The My Country My Rights campaign accused the public prosecution of holding detainees illegally, abusing prisoners, and supporting the Muslim Brotherhood regime in a report published on Monday.
According to the report, the public prosecution had ordered four days of preventative detention for 703 suspects from 24 January until 4 May in Cairo alone. Another 244 suspects were preventatively detained for 15 days by the prosecution following their investigation.
The campaign stated that the prosecution appealed the release of at least 127 detainees, and described this as an attempt to “exhaust the detainees’ families”.
The campaign also reported that at least 284 detainees were illegally held at Central Security Forces camps. According to the report, 121 detainees were held at Tora camp, 91 at Al-Gabal Al-Ahmar camp and 72 at Al-Salam camp.
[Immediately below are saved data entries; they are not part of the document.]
Computed values

[DFT (PBEsol)] FeCo3Ni8 in P-31m, (10-10) surface, 3.7 Å film: work function = 4.6 eV
[vdW-DF2] Y2NiAl4Si2 in I4/mmm (remark: doubtful: it includes the strain energy of another functional's geometry): heat of formation = -0.5 eV per atom
[AM05] BaLaCuSe3 in Pnma, Sr substituting for La, 1 in 8 (remark: doubtful: it includes the strain energy of another functional's geometry): substitution energy = 1.3 eV
[HISS+SOC] (010)-oriented InGa4AlSb6 surface in Cm, no. 8, 19.6 Å slab: ionization potential = 4.9 eV
[DFT-LDA] (0001)-oriented Sr2PtSn6 surface in P-3m1, no. 164, 12.0 Å slab: work function = 4.4 eV
[Stillinger-Weber (force field)] Cd3Hg3SeTe5 in Cm: B_0 = 44 GPa
[DFT (PBEsol)] ordered HgS0.2Se0.2Te0.6 in Cm, no. 8: unit-cell edge length a = 7.741 Å, lattice parameter b = 4.468 Å, c lattice constant = 18.45 Å
[AM05] ordered SrTa0.5Nb0.5O3 in P4/mmm, no. 123, neutral Nb-on-Ta antisite, calculated in a cell of 40 atoms: density of electronic states g(E) within roughly 0.4 eV on either side of the Fermi level = 0.249 states/eV per atom
[DFT (r2SCAN)] Pt8PdCu2 in P-1, no. 2, neutral Cu vacancy, 33-atom cell, μ_i = μ_i(pure element): E_f = 1.3 eV
[DFT (r2SCAN)] (100)-oriented La2RuZn4 surface in P4/nmm, no. 129, 3.5 Å slab: work function = 3.8 eV
[MACE-MPA-0 (machine-learned potential)] InAl2NAs2 in Cm, no. 8, N-site Si, 1/6 substitution: substitution energy = 2.2 eV
[MEAM (force field)] CrFe3Co8 in Cm (remark: doubtful: the cell and its end members may not have kept one structure): alloy formation enthalpy from the Cmcm parent compounds CrCo2 and FeCo2 = 3.841 meV atom⁻¹
[DFT (PBEsol)] SrZn2AlGe in C2: density of electronic states g(E) within roughly 0.4 eV on either side of the Fermi level = 0.229 states/eV per atom
[v2-sregTM] Ni5SiSe2 in I4/mmm, sheet, 3 layers: work function = 4.7 eV
[DFT-LDA] HfPtSe3Te in C2/m, no. 12, freestanding sheet, 1 monolayer: calculated energy gap = 0.0 eV
[DFT (r2SCAN)] LuPO4 in I41/a, Ba substituting for Lu, 1 in 4: calculated width of the largest electronic gap close to E_F = 5.202 eV, calculated E_LUMO − E_HOMO = 0.273 eV; vs experiment: undoped LuPO4 (I41/amd): optical gap 8.6 eV (host exciton creation energy)
[DFT (r2SCAN)] Pt5Cu6Zn in Immm, no. 71: density of electronic states g(E) within roughly 0.4 eV on either side of the Fermi level = 0.567 states/eV per atom
[DFT (PBEsol)] (110)-oriented CuInS2 surface in Pnma, no. 62, 9.2 Å slab: surface energy γ = 0.4 J m⁻²
[HSE12] Au6Ag5Sn, (010) film, about 9 Å thick ({11-20} on the underlying hexagonal axes), with Cu for the outermost Ag: calculated energy gap = 0.0 eV
[hybrid DFT (HSE06)] Sr2Au2Sb in C2/m, no. 12, neutral interstitial Au, calculated in a cell of 30 atoms: density of electronic states g(E) within roughly 0.4 eV on either side of the Fermi level = 0.315 states/eV per atom
[DFT-LDA] BaIn3Bi in I4mm, no. 107: density of electronic states g(E) within roughly 0.2 eV on either side of the Fermi level = 0.458 states/eV per atom
[DFT (r2SCAN)] Mg2Sc2Ag3Zn in P-4m2, no. 115, neutral Ag-on-Sc antisite, calculated in a cell of 32 atoms: density of electronic states g(E) within roughly 0.4 eV on either side of the Fermi level = 0.511 states/eV per atom
[GAM] PdNiZnIn in F-43m, no. 216: minimum optical phonon frequency ω_min at the Γ point (imaginary modes negative) = 143.3 cm^-1
[DFT (r2SCAN)] Ti5Pd in Cmmm, no. 65, Ti-site vanadium (site 2 of 3), 1/20 substitution: density of electronic states g(E) within roughly 0.4 eV on either side of the Fermi level = 1.292 states/eV per atom
[DFT (PBEsol)] CoAl6Ge2 in P-62m, no. 189 (remark: without LO-TO splitting): maximum zone-center phonon frequency (no LO-TO splitting) = 342 cm^-1
[DFT (PBEsol)] Ti3Pd4 in R-3, no. 148, neutral Ti vacancy, 28-atom supercell, Pd-rich conditions: E_f = 0.3 eV
[DFT-LDA] MgSiO3 post-perovskite, Si-site In, 1/12 substitution (remark: doubtful: the moment doesn't fit the electron count, so bands are partly filled on this k-mesh): total spin moment per cell = 0.525 Bohr magnetons, largest single-site spin moment (m_max) = 0.029 Bohr magnetons
[hybrid DFT (HSE06)] TaAs in P63/mmc, (10-10) surface, 14.4 Å film: calculated energy gap = 0.0 eV
[r²SCAN+D3(BJ)] InSbSe in Cm, sheet, 1 layer: heat of formation = -0.3 eV per atom
[r²SCAN+rVV10] IrNiSn4 in P4/mmm: density of electronic states g(E) within roughly 0.2 eV on either side of the Fermi level = 0.280 states/eV per atom
[DFT-LDA] Ti2VSi3 in Amm2, no. 38 (remark: doubtful: it includes the strain energy of another functional's geometry): heat of formation = -0.6 eV per atom
[SOGGA] Rh2NiGe in Fm-3m, no. 225: calculated energy gap = 0.0 eV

Detainees held at central security camps are held without official papers and are subject to physical, psychological and sexual torture, the report claimed.
The campaign stated that 19 detainees arrested on 29 January were subjected to investigation at Al-Salam camp where prosecutors were sent to question them.
The report added that some detainees were questioned at dawn without legal representation. It cited two incidents where investigations were held at dawn; one on 9 February involving eight detainees and the other on 18 March involving 15 detainees.
The report claimed that from 28 January and until 17 April, the prosecution collected EGP 1,007,500 in bail fees from 459 detainees across eight governorates.
The largest amount of bail money was collected in Cairo governorate, with 193 detainees paying EGP 413,000 in total. EGP 168,500 was collected in bail from 41 detainees in Alexandria governorate.
The report stated that 319 ‘revolutionary figures’ were referred to trial in 38 different cases and documented 52 military trials in nine different cases during the nine months of President Mohamed Morsi’s rule.
My Country My Rights is a watchdog campaign whose goal is to achieve retribution for all victims who were killed, detained or injured during the 25 January revolution.
The report was prepared by Ahmed Atef, a campaign member who is also working on a report to be released soon calculating the number of those arrested since Morsi assumed power. Initial figures suggest that at least 3,413 people were arrested.